To its credit, Total Eclipse does a lot of things right. It has the good sense to feature a cast of adult soldiers who actually seem competent enough to be doing what they're doing. This spares the writers from having to come up with a plausible reason for putting some random teenager in charge of saving the planet. The show also puts some real thought into its battle scenes, rather than simply having the heroes stroll into battle and throw special attacks at everything that moves. There's still plenty of shouting and gratuitous explosions, but you get the sense that someone actually sat down and planned out the battle scenes before writing them.
When it's not blowing things up, however, Total Eclipse starts to trip over its own ambitions. Much of the plot revolves around the rivalries between competing superpowers, which is a tough sell for a show that leans so heavily on national stereotypes.
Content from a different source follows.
DFT results

r2SCAN+rVV10 run on CsBiS2 in R-3m finished: mass density = 5.60 g/cc, energy relative to competing phases = -34 meV per atom, cohesive energy = 3.30 eV/atom
r2SCAN+U run on FeB2O4 in C2221 finished: net magnetic moment μ = 0.00 μB/atom
DFT (PBE) run on CaMnSi in P4/nmm finished: maximum local magnetic moment = 2.93 μB, magnetic polarization J = 0.00 T, abs((N_↑ − N_↓)/(N_↑ + N_↓)) at E_F = 0.0 %, energy change from FM to the most stable non-FM ordering = -50 meV per magnetic atom; vs expt.: ordered moment 3.3 μB (for Mn, roughly, by neutron diffraction)
r2SCAN meta-GGA run on BeMoO4 in C2221 finished: ΔE_f = -2.36 eV/atom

The Italian pilot is an obnoxious yet likable playboy. The Russian soldiers are loyal to their country, but their commanders are corrupt scumbags. The Japanese officer takes her job too seriously, and on it goes for just about every featured nationality. A lot of this lazy characterization would be able to fly under the radar in a goofy action show, but Total Eclipse puts it front and center. The show ends up screaming, “People from different countries don't trust each other!” over and over and over again. After a dozen episodes, the theme starts to wear out its welcome.
Things get a little better when the international intrigue takes a back seat and the characters get to act like people again. Yuya and Yui can be a bit tiresome when they butt heads over the prototype project, but we at least get some plausible explanations for why they're both so stubborn. The other pilots in Yuya's unit are easily the most likable characters in the show, and the script is at its best when they get to banter back and forth. On the other hand, the show's occasional efforts at setting up romantic tension are pretty poor. The two deserted island episodes represent an hour of my life that I'll never get back.
It's all over the place in terms of writing quality, but I still enjoyed the first half of Total Eclipse. It does a good job with its action scenes and is usually at least competent at everything else. One thing to be aware of is that the final episode in this set ends in the middle of a major storyline. If you can't stand cliffhangers, it might be best to wait for the second half to come out before watching the first.
- Paul [TOP]
Last on deck this week are my thoughts on Engaged to the Unidentified, which has one of those titles that makes zero sense until you get to the middle of the series, and then it's like a giant light bulb that makes you feel dumb for not guessing earlier.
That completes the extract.